My proposal stems from two assumptions, which I believe to be axiomatic.  To the extent that there are extreme mismatches at the start of a year, they decrease over the course of the year.  For instance, if someone starts the year in JV with 4 years of good high school policy experience, they will have a substantial advantage over someone who starts the year in JV with no high school experience and one average year of college novice policy debate.  However, over the course of the year, all of the literature on diminishing returns, etc. would suggest that the gap would be closed to some extent.  I would argue that the impact of pre-year experience advantages diminishes over time, and intelligence, skills, hard work, and maybe a little coaching become more important.

Further, to the extent that mismatches cause people to quit, that effect should diminish over the course of the year because:
a)  the magnitude of the mismatches declines;
b)  the "victims" of the mismatch will have had more opportunity to have other positive experiences over the course of the year.

Thus, my proposal in very general form:
The year should be divided into three periods, fall semester, early spring semester, and late spring semester.  During fall semester, the sweepstakes points should be either reduced substantially (50%) or eliminated entirely in the JV and Novice divisions (and perhaps for equity purposes, in all three divisions).  During the second period, regular points would apply.  And during the third period, points would be enhanced by 50% (again, either in JV and Novice or in all divisions).  That third period might encompass CEDA Nationals and the 30 days immediately prior to it (which would then include regionals--if they still exist--, novice/JV Nats in their various forms, ADA Nationals, etc.).
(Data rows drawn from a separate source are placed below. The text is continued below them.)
Machine-learning estimates, not calculations

polar orthorhombic HfO2, substitutional Lu on the Hf sublattice next to a Na atom at an interstitial site | ML-predicted HSE06 (remark: shallow levels aren't counted) | transition level above valence band (+1/0): 0.42 eV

Machine-learning estimates, not calculations

Compound	Theory	Remark	Ideal work of separation (W_sep) [J/m2]
Pm-3m MgPd(110) on top of Fm-3m CeO₂(110)	ML-r²SCAN+rVV10	this method failed a lab check: work of separation	1.42
P4₁2₁2 Ti₅Si₄(101) on top of P-62m Pd₂Ge(10-10)	ML-r²SCAN+rVV10	-	3.47
Fd-3m Ag₂MoO₄(111) on top of P6₃mc GaN(0001)A	ML-r²SCAN+rVV10	-	1.75
Pm-3m FeNi₃(110) on top of Fm-3m Au(110)	ML-r²SCAN+rVV10	-	3.21
I4/mmm Gd₂BiO₂(101) on top of Pm-3m TiRu(110)	ML-r²SCAN+rVV10	-	2.36
P4/mmm TiAl(110) on top of Pnma SnSe(100)	ML-r²SCAN+rVV10	this method failed a lab check: work of separation	1.34
Cmcm NbB(010) on C2/m NbAs2(20-1)	ML-r²SCAN+rVV10	-	3.67
R-3m Bi(0001) on P4/mmm MnAl(001)	ML-r²SCAN+rVV10	-	1.47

The purpose would be to encourage coaches and debaters to have debaters compete in the best possible levels for their development (no incentive to drop down and rack up a bunch of points) until the end of the season bloodbaths.  This would then open up space for others in JV (since good JV teams would have incentive to move up and get better) during the "regular season", making it less likely that beginning JV debaters would quit.  The same would take place in novice.  Plus, the backloading of points would mean that suspense would build over the course of the season.

One caveat:  this might require going to counting only the 4 best performances instead of 6.  I would note that this is what NPDA does in the SQ.  Perhaps Jim Hanson can comment on how that works.

OK, I'm sure that there are hidden disads that I haven't thought of.  Please let me know what they are.